What you are asked to do: From the records below, extract only the lines running from the line with "We ran DFT (LDA) on a" to the line with "We ran v2-sregTM", both lines included, reproducing them exactly.

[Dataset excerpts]
==========

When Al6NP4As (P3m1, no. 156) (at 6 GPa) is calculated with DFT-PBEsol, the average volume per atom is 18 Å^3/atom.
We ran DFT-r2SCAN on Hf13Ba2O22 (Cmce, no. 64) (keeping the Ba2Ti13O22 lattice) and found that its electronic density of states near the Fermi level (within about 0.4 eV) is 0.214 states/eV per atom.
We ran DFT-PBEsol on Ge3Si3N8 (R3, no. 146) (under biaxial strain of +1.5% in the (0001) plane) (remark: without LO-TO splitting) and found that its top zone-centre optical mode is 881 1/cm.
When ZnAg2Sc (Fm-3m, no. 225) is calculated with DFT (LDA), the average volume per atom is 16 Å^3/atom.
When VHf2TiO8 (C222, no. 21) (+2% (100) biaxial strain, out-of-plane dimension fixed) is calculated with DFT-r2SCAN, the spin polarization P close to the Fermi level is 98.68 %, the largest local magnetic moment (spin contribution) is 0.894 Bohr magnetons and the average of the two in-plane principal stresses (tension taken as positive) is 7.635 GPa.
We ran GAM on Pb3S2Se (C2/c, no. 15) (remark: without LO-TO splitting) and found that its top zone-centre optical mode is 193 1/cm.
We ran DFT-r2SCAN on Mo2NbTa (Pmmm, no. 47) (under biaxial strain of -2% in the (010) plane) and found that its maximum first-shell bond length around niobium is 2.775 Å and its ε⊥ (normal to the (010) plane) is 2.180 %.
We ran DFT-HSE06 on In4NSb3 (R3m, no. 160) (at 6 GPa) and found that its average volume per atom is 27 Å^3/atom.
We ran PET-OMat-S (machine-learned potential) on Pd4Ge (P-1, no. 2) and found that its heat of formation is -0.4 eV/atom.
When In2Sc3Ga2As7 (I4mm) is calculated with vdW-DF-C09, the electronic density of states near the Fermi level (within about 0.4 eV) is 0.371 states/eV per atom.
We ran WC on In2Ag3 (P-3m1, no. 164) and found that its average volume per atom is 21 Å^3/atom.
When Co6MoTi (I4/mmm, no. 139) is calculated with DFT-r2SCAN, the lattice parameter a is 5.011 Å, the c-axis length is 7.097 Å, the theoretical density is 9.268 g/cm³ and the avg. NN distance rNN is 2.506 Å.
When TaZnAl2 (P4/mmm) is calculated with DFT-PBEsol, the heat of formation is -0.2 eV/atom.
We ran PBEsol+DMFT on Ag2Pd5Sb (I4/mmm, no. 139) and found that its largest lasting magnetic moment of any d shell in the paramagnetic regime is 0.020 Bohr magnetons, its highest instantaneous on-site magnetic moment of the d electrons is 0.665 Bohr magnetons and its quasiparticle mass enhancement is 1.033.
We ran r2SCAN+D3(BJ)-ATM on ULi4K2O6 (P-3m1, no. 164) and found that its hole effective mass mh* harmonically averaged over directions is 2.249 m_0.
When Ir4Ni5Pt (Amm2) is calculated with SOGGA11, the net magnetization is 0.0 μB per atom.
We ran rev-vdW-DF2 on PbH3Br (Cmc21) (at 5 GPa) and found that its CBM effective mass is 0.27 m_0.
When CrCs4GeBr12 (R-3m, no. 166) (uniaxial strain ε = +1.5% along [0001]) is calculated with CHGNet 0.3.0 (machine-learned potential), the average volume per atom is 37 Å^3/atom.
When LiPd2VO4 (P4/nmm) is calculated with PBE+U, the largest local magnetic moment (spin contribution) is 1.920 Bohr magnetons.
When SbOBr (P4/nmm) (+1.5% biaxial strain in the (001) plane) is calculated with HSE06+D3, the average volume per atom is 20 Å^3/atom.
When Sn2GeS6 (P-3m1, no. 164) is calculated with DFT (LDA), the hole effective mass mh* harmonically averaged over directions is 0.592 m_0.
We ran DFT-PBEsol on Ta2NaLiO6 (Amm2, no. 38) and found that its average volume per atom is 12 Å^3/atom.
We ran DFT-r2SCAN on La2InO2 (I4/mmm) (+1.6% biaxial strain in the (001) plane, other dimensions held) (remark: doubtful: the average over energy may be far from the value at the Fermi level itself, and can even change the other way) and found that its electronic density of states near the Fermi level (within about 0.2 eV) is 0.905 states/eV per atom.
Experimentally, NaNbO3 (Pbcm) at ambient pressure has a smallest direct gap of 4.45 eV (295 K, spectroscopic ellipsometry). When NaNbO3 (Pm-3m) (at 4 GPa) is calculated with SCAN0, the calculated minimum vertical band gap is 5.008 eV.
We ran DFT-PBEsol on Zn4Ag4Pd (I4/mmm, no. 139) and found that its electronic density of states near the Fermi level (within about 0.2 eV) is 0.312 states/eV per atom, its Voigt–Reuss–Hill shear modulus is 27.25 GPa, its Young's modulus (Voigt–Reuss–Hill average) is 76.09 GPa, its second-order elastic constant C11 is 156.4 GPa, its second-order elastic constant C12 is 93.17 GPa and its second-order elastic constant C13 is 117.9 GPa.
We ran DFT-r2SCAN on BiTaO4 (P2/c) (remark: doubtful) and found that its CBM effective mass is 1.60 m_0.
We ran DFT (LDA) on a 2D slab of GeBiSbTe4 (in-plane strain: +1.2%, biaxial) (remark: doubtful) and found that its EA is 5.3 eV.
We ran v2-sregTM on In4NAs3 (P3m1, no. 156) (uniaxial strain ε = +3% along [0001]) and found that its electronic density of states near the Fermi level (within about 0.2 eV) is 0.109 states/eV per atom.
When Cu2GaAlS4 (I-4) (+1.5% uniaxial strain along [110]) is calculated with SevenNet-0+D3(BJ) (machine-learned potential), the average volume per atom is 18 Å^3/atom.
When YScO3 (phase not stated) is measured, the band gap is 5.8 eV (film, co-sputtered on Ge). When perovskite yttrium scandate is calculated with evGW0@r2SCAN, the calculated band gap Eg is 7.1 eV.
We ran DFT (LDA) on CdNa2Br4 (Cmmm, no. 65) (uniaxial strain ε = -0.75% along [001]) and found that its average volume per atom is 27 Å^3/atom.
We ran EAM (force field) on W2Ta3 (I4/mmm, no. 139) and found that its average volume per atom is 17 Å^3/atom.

==========

Exercise result:
We ran DFT (LDA) on a 2D slab of GeBiSbTe4 (in-plane strain: +1.2%, biaxial) (remark: doubtful) and found that its EA is 5.3 eV.
We ran v2-sregTM on In4NAs3 (P3m1, no. 156) (uniaxial strain ε = +3% along [0001]) and found that its electronic density of states near the Fermi level (within about 0.2 eV) is 0.109 states/eV per atom.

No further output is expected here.